There are some wonderful songs in Lachner’s Sängerfahrt, though Kirchschlager sang only four, probably wisely as some don’t suit female voice. But how she made a case for them ! Die badende Elfe came vividly to life, Martineau playing arpeggiations that sparkled as delicately as water and light. Kirchschlager’s timbre was clear, bright, almost trembling with excitement. A man spies a water nymph bathing in the moonlight. Since the poem is by Heine, expect deeper meanings. Kirchschlager shapes the phrase “Arm und Nacken, weiss und lieblich” sensually. What’s turning the poet on is implicit, especially since Lachner wrote the songs for his bride-to-be. Pure, chaste,but erotic.
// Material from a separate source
Calculated properties

HSE06+BSE gives Rb2LaScS4 (#164) (remark: doubtful) a binding energy of the lowest zero-momentum exciton of 0.778 eV, an energy of the first bright exciton of 2.611 eV and a n at 589 nm including e–h interaction of 2.544. HSE06+BSE gives alpha-quartz SiO2 (P3221) (at 8 GPa) a binding energy of the lowest zero-momentum exciton of 0.980 eV and a n at 589 nm including e–h interaction of 1.656. Experimentally, SiO2 (quartz, P3121) at ambient pressure has a refractive index of 1.544 (optical frequencies). Experimentally, SiO2 (α-quartz, P3121) at ambient pressure has an exciton binding energy of 0.6 eV (single crystal, approximate, absorption edge minus first exciton peak). HSE06+BSE predicts that LiTlZrF6 (#149) has a binding energy of the lowest zero-momentum exciton of 2.027 eV, an energy of the first bright exciton of 5.022 eV and a n at 589 nm including e–h interaction of 1.697. HSE06+BSE gives Zr2TiSiO8 (#44) a binding energy of the lowest zero-momentum exciton of 0.573 eV and a n at 589 nm including e–h interaction of 2.271. HSE06+BSE gives Ag3SiF7 (#8) (+4.5% biaxial strain in the (100) plane, other dimensions held) a binding energy of the lowest zero-momentum exciton of 1.812 eV and an energy of the first bright exciton of 2.100 eV. HSE06+BSE predicts that LaNbO4 (#13) (remark: doubtful) has a binding energy of the lowest zero-momentum exciton of 1.077 eV and a n at 589 nm including e–h interaction of 2.173. In the lab, LaNbO4 (fergusonite, C2/c) shows a refractive index of 2.077 (single crystal, least principal value). HSE06+BSE predicts that Li2TlCl3 (Immm) has a binding energy of the lowest zero-momentum exciton of 0.812 eV, an energy of the first bright exciton of 4.129 eV and a n at 589 nm including e–h interaction of 2.055. HSE06+BSE predicts that BaSrFeTaO6 (F-43m) (remark: not the ground state) has a binding energy of the lowest zero-momentum exciton of 0.498 eV and a n at 589 nm including e–h interaction of 2.228. G0W0+BSE gives AsF4 (#1) a binding energy of the lowest zero-momentum exciton of 3.620 eV, an energy of the first bright exciton of 6.101 eV and a n at 589 nm including e–h interaction of 1.508. HSE06+BSE predicts that MgSiO3 (#12) (+2.4% biaxial strain in the (001) plane, other dimensions held) has a binding energy of the lowest zero-momentum exciton of 0.798 eV, an energy of the first bright exciton of 5.649 eV and a n at 589 nm including e–h interaction of 1.751. Experimentally, unstrained MgSiO3 (clinoenstatite) has a refractive index of 1.66 (at 589 nm, single listed index). HSE06+BSE gives C2N2 (#61) a binding energy of the lowest zero-momentum exciton of 3.929 eV and an energy of the first bright exciton of 3.723 eV. HSE06+BSE gives Li3MoO3F3 (#146) (at 4.5 GPa) a binding energy of the lowest zero-momentum exciton of 2.840 eV, an energy of the first bright exciton of 4.177 eV and a n at 589 nm including e–h interaction of 1.823. HSE06+BSE predicts that CaSb2SnO6 (R3) has a binding energy of the lowest zero-momentum exciton of 0.557 eV, an energy of the first bright exciton of 3.799 eV and a n at 589 nm including e–h interaction of 2.285. HSE06+BSE predicts that ScAl3N4 (#38) (at 8 GPa) has a binding energy of the lowest zero-momentum exciton of 0.319 eV and a n at 589 nm including e–h interaction of 2.359. HSE06+BSE gives Li2O (P42/mnm) (+1% biaxial strain in the (001) plane) a binding energy of the lowest zero-momentum exciton of 0.705 eV, an energy of the first bright exciton of 4.331 eV and a n at 589 nm including e–h interaction of 1.880. In the lab, unstrained Li2O (cubic, Fm-3m) shows a refractive index of 1.644 (at 589 nm, 298 K). HSE06+BSE predicts that InMoO4F (#12) (+1.5% uniaxial strain along [001]) (remark: doubtful: the k-points may have missed a band edge, or a crossing of bands) has a binding energy of the lowest zero-momentum exciton of 2.215 eV. HSE06+BSE gives La3LuO6 (#156) (at 15 GPa) (remark: doubtful) a binding energy of the lowest zero-momentum exciton of 0.487 eV and a n at 589 nm including e–h interaction of 2.215. G0W0+BSE gives BaMg2O3 (#71) (at 4 GPa) a binding energy of the lowest zero-momentum exciton of 0.557 eV and a n at 589 nm including e–h interaction of 1.977. G0W0+BSE gives NaK3TiS4 (P-43m) a binding energy of the lowest zero-momentum exciton of 1.603 eV and an energy of the first bright exciton of 2.599 eV. HSE06+BSE predicts that Lu2C3N6 (#155) (+2.25% biaxial strain in the (10-10) plane) (remark: doubtful) has a binding energy of the lowest zero-momentum exciton of 0.850 eV, an energy of the first bright exciton of 4.004 eV and a n at 589 nm including e–h interaction of 2.119. HSE06+BSE predicts that BaZrAs2O8 (#147) has a binding energy of the lowest zero-momentum exciton of 1.086 eV, an energy of the first bright exciton of 4.876 eV and a n at 589 nm including e–h interaction of 1.890. HSE06+BSE gives LuInTa2O8 (#8) (remark: doubtful) a binding energy of the lowest zero-momentum exciton of 1.268 eV, an energy of the first bright exciton of 4.996 eV and a n at 589 nm including e–h interaction of 2.017. HSE06+BSE gives BaSr2V2O8 (#160) a binding energy of the lowest zero-momentum exciton of 2.014 eV, an energy of the first bright exciton of 4.070 eV and a n at 589 nm including e–h interaction of 1.980. HSE06+BSE gives TeP2O6F2 (#147) a binding energy of the lowest zero-momentum exciton of 0.908 eV, an energy of the first bright exciton of 4.227 eV and a n at 589 nm including e–h interaction of 1.918.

it’s hard to forget Schumann’s Dichterliebe settings of Im Mai and Eine Liebe, but Kirchschlager did Lachner more than justice. I’ve heard three versions of these songs and thought I knew them well, but Kirchschlager’s a revelation. Her lucidity eclipses all else. Martineau’s playing, too, convinced me that modern piano isn’t necessarily a bar to freeing the energy in these songs. The explicitly Schubertian elements in Die einsame Träne might sound derivative, but Kirchschlager sings with conviction. The “falling tears” in the piano part work well because Martineau is light of hand and pedal.
Three of the Fanny Mendelssohn songs heard here come from her Op 1. They’re not early works, but the first published, which was a daring act for a woman of her status at that time. She was a pianist rather than a singer, so her songs give Martineau a chance to bring out their best qualities. In Schwanenlied,(op 1/1) for example, slow, graceful movement, and the ending dissolves mysteriously. The poet’s Heine, whom Fanny met and disliked, but the song captures the foreboding behind the shining surface. On the other hand, in Warum sind denn, die Rosen so blass, (op1/3) she replaces Heine’s “Leichenduft”(stink of a rotting corpse) with the word “Blümenduft”. (scent of flowers).
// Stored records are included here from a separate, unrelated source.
Simulation summary

A Ga atom (bonded to 5 O at 1.84 to 2.05 Å) in amorphous InGaZnO4 of low density (5.53 g/cm³) (defect-free, quenched sample 7) was studied in LAK on r2SCAN geometries (remark: such values missed their lab check; a learned potential made the glass), where its quadrupole interaction constant C_Q of the ⁷¹Ga nucleus equals -12.1 MHz.
Within r2SCAN+rVV10, a vacuum-separated Hf₀.₅Zr₀.₅O₂ (110) slab containing 8 cation planes and constructed from the non-centrosymmetric orthorhombic structure (space group Pca2_1) (polarization along the c axis, alternating Hf/Zr layers, coverage of 1 HF per 37 Å² on each surface) (remark: not checked against measurements) is found to have a surface energy σ (mean of both faces, relative to the crystal and free HF at 0 K) of 0.71 J/m^2, an energy above the monoclinic bulk (space group P21/c), with HF referenced to the free molecule at 0 K of 244.6 meV per cation, a parent-crystal ΔE vs. bulk monoclinic (P21/c) of 39.3 meV per cation and an average adsorption energy E_ads per HF molecule, referenced to the clean slab (negative if favourable) of -2.868 eV.
the gas-phase reaction e + CH₃CF₃ → CH₃⁺ + CF₃ + 2e (parent molecule: 1,1,1-trifluoroethane) was studied in B2GP-PLYP-D3(BJ)//ωB97X-D3(BJ) (remark: this method's mean absolute error is over its lab check's limit), where its 0 K thermochemical limit for the reaction equals 14.03 eV.
Within transition-state theory on optB88-vdW//r2SCAN+rVV10, the reaction [S]* + HfCl4 → Cl* + [S]HfCl3* at a full inhibitor layer of benzenethiol (bound by PhSH → C6H5* + S* + ½ H2; 1.9 per nm²) on bare Ru(0001) (1.57 nm² cell, gas at 10 Pa) (remark: not checked against measurements; an unconfirmed saddle; with estimated vibrations) is found to have a log10 k_fwd (k_fwd in s⁻¹, adsorbed reactant) at 250 °C of 9.1.
The reaction Si-H + HF → Si-F + H2 of one molecule with one Si-H bond in non-crystalline SiC hydrogenated to 42 at.% H (cell formula Si₄₀C₄₄H₆₀) (for one typical Si–H bond of length 1.51 Å, with Si bound to 1 H and 3 C and the departing H bound to 1 Si) was studied in r2SCAN+rVV10 (remark: not checked against measurements; the glass is a bond-switching model), where its pre-reactive complex energy relative to the separated reactants (free molecule and empty glass) equals -0.37 eV.
Within r2SCAN+rVV10, a vacuum-separated ZrO₂ (011) slab containing 8 cation planes and constructed from the non-centrosymmetric orthorhombic structure (space group Pca2_1) (Ps along c, 1 × (NH₂⁻ on the + face, H⁺ on the − face) adsorbed per cell of area 38 Å²) (remark: not checked against measurements) is found to have a mean QTAIM charge of the cations in cation plane 7 from the surface at the positive end of the polarization of 2.69 e and a mean QTAIM charge of the cations in cation plane 8 from the surface at the positive end of the polarization of 2.62 e.
Within HSE06 ΔSCF on r2SCAN+rVV10 geometries, a surface Hf atom (bonded to 3 O and 3 F, and to Cl of the adsorbate; 2.2 Å below the adsorbate-free surface's top heavy atom) beside intact adsorbed SiMe3Cl on surface-fluorinated (1̄11)-oriented monoclinic HfO₂ (fluorine areal density 18.3 nm⁻²) (adsorption density 0.76 nm⁻²) (remark: its lab check passed, but had no case like this; the surface is metastable, as it has a lower form; its calibration, in a metal, may not carry over; a bond of the surface opens; less sure for a transition metal in a compound) is found to have a Hf 4f7/2 core-level binding energy (CLBE, from the surface's pre-adsorption vacuum level, aligned to one measured peak) of 24.79 eV.
Within ωB97M-V/C-PCM//B3LYP-D4, Ge–Ge bond cleavage by water in the Ge cluster model Ge(GeH₃)₃-GeH₃ in the aqueous phase (model with 3 extra explicit waters, reacting directly in pure water without forming an adduct) (remark: this method missed its lab check; rough, as its top isn't a saddle; ωB97M-V's barriers for Ge and SiGe are far above those from measured etch rates) is found to have a Gibbs energy of activation at 25 °C taken as the largest increase from the reactants or any preceding minimum of 217.4 kJ/mol and a log10 of the pseudo-first-order Eyring rate constant per bond in s⁻¹ at 25 °C in pure water of -25.3.
the SiCl₃I/HfSi(210) adsorption system (Si-terminated surface, crystal axes chosen so that b < c < a) was studied in r2SCAN+rVV10//rev-vdW-DF2 (remark: the same calculation in rev-vdW-DF2 missed its lab check; an adsorbate has partly split), where its binding energy to the surface (negative if bound) equals -2.08 eV and its E_form using HCl, SiH₄, HI and H₂ gases as references equals -5.22 eV.
Within rev-vdW-DF2, the cleavage of adsorbed SiBr₃Cl into adsorbed SiBr₃ and one Cl adatom on the Si-terminated (021) face of TiSi₂ in the C49 structure (lattice constants ordered a < c < b) (remark: this method missed its lab check) is found to have a transition-state energy relative to the adsorbed reactant of 0.51 eV and a saddle-point energy with respect to the gaseous reactant of 0.07 eV.
Within transition-state theory with Eckart tunneling on ωB97M-V//ωB97X-D3(BJ), the gas-phase reaction MoH2Cp2 + Si(NH2)3 → MoHCp2 + SiH(NH2)3 (second reactant: a molecular model of a K centre, which is a threefold Si with an unpaired electron; surface modeled: silicon nitride) (remark: not checked against measurements; overstated, as the saddle lies below the reactants) is found to have a log10 of the per-collision reaction probability at 100 °C in the high-pressure limit of 0.0, a log10 of the per-collision reaction probability at 200 °C in the high-pressure limit of -0.1, a log10 of the per-collision reaction probability at 300 °C in the high-pressure limit of -0.6 and a log10 of the per-collision reaction probability at 400 °C in the high-pressure limit of -1.3.
oxygen interstitial (O_i) in a-In-Ga-Zn-O with In:Ga:Zn = 2:1:3 (at a site where it rests at charge 0 as a peroxide ion, with O bonded to Ga at 1.91 Å, In at 2.38 Å, and O bonded to Zn at 2.01 Å, Zn at 2.02 Å, Zn at 2.15 Å) was studied in HISS (remark: a learned potential made the glass; not checked against measurements, and a related check on crystals missed; a single hole may be bound too weakly; one site in one model; includes a lasting rearrangement of the glass), where its effective electron correlation energy (U) equals -1.76 eV.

Kirchschlager and Martineau also chose Carl Loewe’s op 60 setting of the Chamisso poems Schumann made immortal in Frauenliebe und Leben. Here, Kirchschlager filled lines like “die Quelle der Freudigkeit” with such warmth that even the most fervent feminist could not doubt its sincerity. Martineau made much of the almost Brahmsian richness in the piano part, particularly lovely in An meinen Herzen. Since Brahms was at the time only three years old, it’s an indication of how significant Loewe was, and why the music of this decade, 1830-40 needs further assessment.
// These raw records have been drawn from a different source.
{"compound": "Sr2SeTe", "space_group": "R-3m", "method": "r2SCAN", "remark": "without LO-TO splitting", "top optical phonon [cm-1]": 157}
{"compound": "IrPd5As", "space_group": "P4/mmm, No. 123", "method": "SevenNet-0 (machine-learned potential)", "remark": "without LO-TO splitting", "top optical phonon [cm-1]": 209}
{"compound": "Zr3ScAg4", "space_group": "I4mm, No. 107", "method": "MACE-MPA-0 (machine-learned potential)", "remark": "without LO-TO splitting", "top optical phonon [cm-1]": 214}
{"compound": "rhombohedral graphite (carbon)", "space_group": "R-3m, No. 166", "method": "optB88-vdW", "remark": "without LO-TO splitting", "top optical phonon [cm-1]": 1554, "measured": "C (diamond, Fd-3m): highest zone-centre phonon = 1332 cm⁻¹ (single crystal, T2g, Raman)"}
{"compound": "BaPdO3", "space_group": "P63mc, No. 186", "method": "r2SCAN", "remark": "without LO-TO splitting", "top optical phonon [cm-1]": 605}
{"compound": "AgCu2AsTe4", "space_group": "I-42m, No. 121", "system": "+1.6% biaxial strain in the (001) plane, other dimensions held", "method": "PBEsol", "remark": "without LO-TO splitting", "top optical phonon [cm-1]": 183}
{"compound": "CuPt4", "space_group": "I4/m, No. 87", "system": "-0.8% biaxial strain in the (001) plane", "method": "PBEsol", "remark": "without LO-TO splitting", "top optical phonon [cm-1]": 191}
{"compound": "BaMgGa3", "space_group": "I-4m2, No. 119", "method": "PET-MAD-S 1.6 (machine-learned potential)", "remark": "without LO-TO splitting", "top optical phonon [cm-1]": 229}
{"compound": "sodium potassium niobate", "space_group": "Pm, No. 6", "system": "-0.75% biaxial strain in the (001) plane", "method": "PBEsol", "remark": "without LO-TO splitting", "top optical phonon [cm-1]": 856}
{"compound": "φ-AgIn2", "space_group": "I4/mcm, No. 140", "method": "r2SCAN", "remark": "without LO-TO splitting", "top optical phonon [cm-1]": 162}
{"compound": "LiKSO4", "space_group": "I-4, No. 82", "method": "r2SCAN", "remark": "without LO-TO splitting", "top optical phonon [cm-1]": 1126}
{"compound": "Sc5In3N8", "space_group": "Pmmm", "method": "PET-OMAD-S (machine-learned potential)", "remark": "without LO-TO splitting", "top optical phonon [cm-1]": 606}
{"compound": "W2MoPd", "space_group": "P4/mmm", "method": "PBEsol", "remark": "without LO-TO splitting", "top optical phonon [cm-1]": 247}
{"compound": "TaNb2Mo5", "space_group": "I4/mmm", "system": "-0.5% biaxial strain in the (001) plane", "method": "PBEsol", "remark": "without LO-TO splitting", "top optical phonon [cm-1]": 262}
{"compound": "CaPdGa6", "space_group": "P4/mmm", "system": "on the lattice of CaPdAl6", "method": "PBEsol", "remark": "without LO-TO splitting", "top optical phonon [cm-1]": 217}
{"compound": "ordered Sr0.5Ca0.5O", "space_group": "R-3m, No. 166", "method": "PET-OMAD-S (machine-learned potential)", "remark": "without LO-TO splitting", "top optical phonon [cm-1]": 451}
{"compound": "ferroelectric LN", "space_group": "R3c, No. 161", "system": "+0.5% biaxial strain in the (11-20) plane", "method": "HSE06", "remark": "without LO-TO splitting", "top optical phonon [cm-1]": 912, "measured": "unstrained LiNbO3 (R-3): highest zone-centre phonon = 738 cm⁻¹ (powder, Raman scattering)"}
{"compound": "SnPt3Ge2", "space_group": "P6/mmm, No. 191", "method": "LDA", "remark": "without LO-TO splitting", "top optical phonon [cm-1]": 246}
{"compound": "CsLiGeF6", "space_group": "P312", "system": "on the lattice of RbLiGeF6", "method": "r2SCAN", "remark": "without LO-TO splitting", "top optical phonon [cm-1]": 630}
{"compound": "BeCd2Zn3Te6", "space_group": "P3m1", "method": "PET-OMat-S (machine-learned potential)", "remark": "without LO-TO splitting", "top optical phonon [cm-1]": 456}
{"compound": "thallium(I) orthovanadate", "space_group": "Imm2, No. 44", "system": "+1.5% uniaxial strain along [100], other dimensions held", "method": "r2SCAN", "remark": "without LO-TO splitting", "top optical phonon [cm-1]": 830}
{"compound": "Al3As2Sb", "space_group": "P31m, No. 157", "method": "PET-OMat-S (machine-learned potential)", "remark": "without LO-TO splitting", "top optical phonon [cm-1]": 348}
{"compound": "Sr4TeSI2", "space_group": "P2/m, No. 10", "method": "r2SCAN", "remark": "without LO-TO splitting", "top optical phonon [cm-1]": 218}
{"compound": "CaMgZn2Ga", "space_group": "I-4m2, No. 119", "method": "HSE06", "remark": "without LO-TO splitting", "top optical phonon [cm-1]": 238}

Loewe’s songs are vivid and imaginative. Two songs from his Vier Fabbelieder op 64 (1837) gave Kirchschlager a chance to show what a vivid character singer she can be, combining her opera experience with true Lieder singing. Der Kuckkuck uses the same Wunderhorn text that Mahler would set fifty years later. Thanks to Kirchschlager, Loewe’s cuckoo is funnier, even if the donkey cry, “Ija ! Ija!” isn’t quite so obvious. More of a challenge was the long strophic ballad, Der verliebte Maikäfer (Glow worm in Love). A foppish glow worm courts a fly but is too vain to see she can’t stand him. Nice growling sounds to create the lumpen bug, light sharp sounds for the fly. The punchline comes at the end, when the story changes - two (human) lovers are about to fool around at night. The story’s complicated, but Kirchschlager’s diction is so clear that meaning comes through even if you don’t know German. This is where her experience shows. She acts through her voice, expressively, never losing the sharp wit beneath the charm.
This concert was being recorded for future broadcast. If it’s released on CD, it will be a must for anyone seriously interested in Lieder.